- EXERCISE -
According to the report on Japanese literature below, why were particular Chinese characters used in early Japanese writing, if not for their meanings? Explain in one sentence.

- TEXT -

========================================================================

Department of Education
Region III – Central Luzon
Tarlac City Schools Division
MALIWALO NATIONAL HIGH SCHOOL
SENIOR HIGH SCHOOL DEPARTMENT
TarlacCity,Tarlac

JAPAN
(A Written Report)
21st CENTURY LITEARTURE

By:
Saira C. Canlas
Maricar V. Melegrito
Veronica Aguilar

12- SHAKESPEARE
Humanities and Social Sciences

Prepared for:

CHRISTIAN PAUL SUNGA


21st CENTURY LITEARTURE
A. History
Japanese literature is one of the major literatures of the world, similar to English
literature in age and variety. The earliest full-length novel, The Tale of Genji was written in Japan
in the early 11th century. In addition to novels, poetry, and drama, other genres such as
travelogues, personal diaries and collections of random thoughts and impressions, are
prominent in Japanese literature. In addition to works in the Japanese language, Japanese writers
produced a large body of writing in classical Chinese.
Japanese Literature is generally divided into three main periods:
 Ancient

 Medieval

 Modern

Ancient Literature (until 894)


Before the introduction of kanji from China, there was no writing system in Japan. At
first, Chinese characters were used in Japanese formats, and the literary language was classical
Chinese; resulting in sentences that looked like Chinese but were phonetically read as Japanese.
Chinese characters were used, not for their meanings, but because they had a phonetic sound
which resembled a Japanese word. Modification of the normal usage of Chinese characters to
accommodate Japanese names and expressions is already evident in the oldest known inscription,
on a sword dating from about 440 C.E.. The use of Chinese characters initiated a centuries-long
association of literary composition with the art of calligraphy.
Chinese characters were later adapted to write Japanese speech, creating what is known as the
man'yōgana, the earliest form of kana, or syllabic writing. The earliest works were created in the
Nara Period. These include
Kojiki - a work recording Japanese mythology and legendary history.
Nihonshoki - a chronicle with a slightly more solid foundation in historical records than Kojiki.
Man'yōshū (Ten Thousand Leaves) - an anthology of poetry.
More than 120 songs in the Kojiki and Nihonshoki were written in phonetic transcription, and
parts of the Kojiki contain a mixture of Chinese characters used to represent their Chinese
meanings, and Chinese characters used to represent a phonetic sound.
Classical Literature (894 - 1194; the Heian period)
Classical Japanese literature generally refers to literature produced during the Heian
Period, what some would consider a golden era of art and literature.
Works of Murasaki Shikibu
The Tale of Genji (early 11th century) - is considered the pre-eminent masterpiece of Heian
fiction and an early example of a work of fiction in the form of a novel.
Kokin Wakashū (905, waka poetry anthology)

========================================================================

- DATA SHOWN -

WC run on ReMgSr2O6 (Fm-3m, no. 225) finished: calculated energy gap = 0.00 eV
MACE-MPA-0 (machine-learned potential) run on CsNaH2O2 (Pm) (remark: doubtful: it relaxed to a cell whose proportions differ from the given one's by over 8%) finished: frequency of the lowest Γ-point optical mode (negative values denote imaginary frequencies) = 55.79 1/cm
MEAM (force field) run on Cu3Au-type Pt3Ti, (110)-plane biaxial strain: +1% finished: E_strain = 3.445 meV per atom, average of the two in-plane principal stresses (tension taken as positive) = 3.574 GPa
LDA run on Mn2Sr2O5 (P4/mmm, no. 123), relaxed from P4/mmm (remark: not the ground state; doubtful: it includes the strain energy of another functional's geometry) finished: ΔE relative to Pbam = 7.47 meV per atom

ruthenium niobium oxide (RuNbO4) (P2_1/c, No. 14); r2SCAN; density of states within about 0.4 eV of the Fermi level: 0.226 states/eV per atom; energy relative to the Cmmm structure: -47.81 meV/atom
C4Ge4NbSi7 (P3m1, No. 156); PBE; density of states within about 0.4 eV of the Fermi level: 0.319 states/eV per atom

C10H8O2 (space group P-1, No. 2) was studied in r2SCAN with spin–orbit coupling, where its valence spin splitting equals 0.00 meV, its valence spin splitting coefficient α equals 0.00 eV Å, its conduction spin splitting equals 0.00 meV and its conduction spin splitting coefficient α equals 0.00 eV Å.
TaRhAu (space group Imm2, No. 44) was studied in DFT-r2SCAN, where its reflectance (450 nm) equals 54 %, its reflectance (550 nm) equals 52 %, its reflectance (633 nm) equals 46 % and its reflectance (650 nm) equals 45 %.
Sc2RhAg (space group Fm-3m) was studied in DFT-r2SCAN, where its wavelength (dip in reflectance) equals 490 nm and its reflectance (dip in reflectance) equals 29 %.
Within r2SCAN+rVV10, YSbAs2 (space group Pm, No. 6) is found to have a nearest neighbours (Sb–As) of 2.70 Å and a nearest neighbours (Y–As) of 2.91 Å.
The 121Sb Mössbauer spectrum of Zr5Sb3 (space group Pnma, No. 62) was studied in DFT-r2SCAN, where its mean isomer shift against InSb equals 2.13 mm/s.
Ti3SbN (space group C2/m) was studied in DFT-r2SCAN, where its reflectance (450 nm) equals 50 %, its reflectance (550 nm) equals 54 %, its reflectance (633 nm) equals 55 % and its reflectance (650 nm) equals 55 %.
KCu4MgV3O13 (space group P21/m, No. 11) was studied in r2SCAN+U, where its electrons per atom (filled shells, K 3p) equals 6.0, its band centre from the valence band top (filled shells, K 3p) equals -11.36 eV, its electrons per atom (filled shells, Cu 3d) equals 9.2, its band centre from the valence band top (filled shells, Cu 3d) equals -3.30 eV, its electrons per atom (filled shells, V 3d) equals 2.9 and its band centre from the valence band top (filled shells, V 3d) equals -3.45 eV.
Within DFT-r2SCAN, NbVFe2Sb2 (space group Pm, No. 6) is found to have a bulk over shear modulus of 1.72, a longitudinal sound speed of 5.16 km/s, a transverse sound speed of 2.95 km/s, a mean sound speed of 3.28 km/s, a Debye temperature of 381 K and a minimum lattice thermal conductivity of 0.94 W/(m K).
Within DFT-r2SCAN, C49 TiSi2 (space group Cmcm, No. 63) is found to have a states at the Fermi level of 0.24 per eV per atom.
Y7PBr12 (space group R-3, No. 148) was studied in r2SCAN+rVV10, where its mean Bader basin volume (Y) equals 16.2 Å³, its mean Bader basin volume (P) equals 30.9 Å³ and its mean Bader basin volume (Br) equals 36.5 Å³.
Ti2WSi6 (space group C222) was studied in DFT-r2SCAN, where its bulk modulus equals 178 GPa.
Rh2AgSn4 (space group R-3m, No. 166) was studied in DFT-r2SCAN, where its shear modulus equals 33.0 GPa, its Young's modulus equals 88.9 GPa, its Poisson ratio equals 0.35, its density equals 8.82 g/cm³, its hydrostatic bulk modulus equals 96.8 GPa and its universal anisotropy index equals 0.47.
Within DFT-r2SCAN, La2Pt8As (space group Amm2) is found to have a states at the Fermi level of 0.41 per eV per atom.
Within DFT-r2SCAN, LaAu4Ge2 (space group P42/mnm, No. 136) is found to have a reflectance (450 nm) of 54 %, a reflectance (550 nm) of 60 %, a reflectance (633 nm) of 60 % and a reflectance (650 nm) of 60 %.
CaPtZn3 (space group Cmcm, No. 63) was studied in DFT-r2SCAN, where its permittivity at 633 nm (ε1) equals -19 and its permittivity at 633 nm (ε2) equals 16.
Sc6Te2S (space group C2/m, No. 12) was studied in DFT-r2SCAN, where its resistivity times mean free path along worst axis equals 60.5 ×10⁻¹⁶ Ω m².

========================================================================

- RESPONSE FOR THIS EXERCISE -
The characters were used because their sounds resembled Japanese words.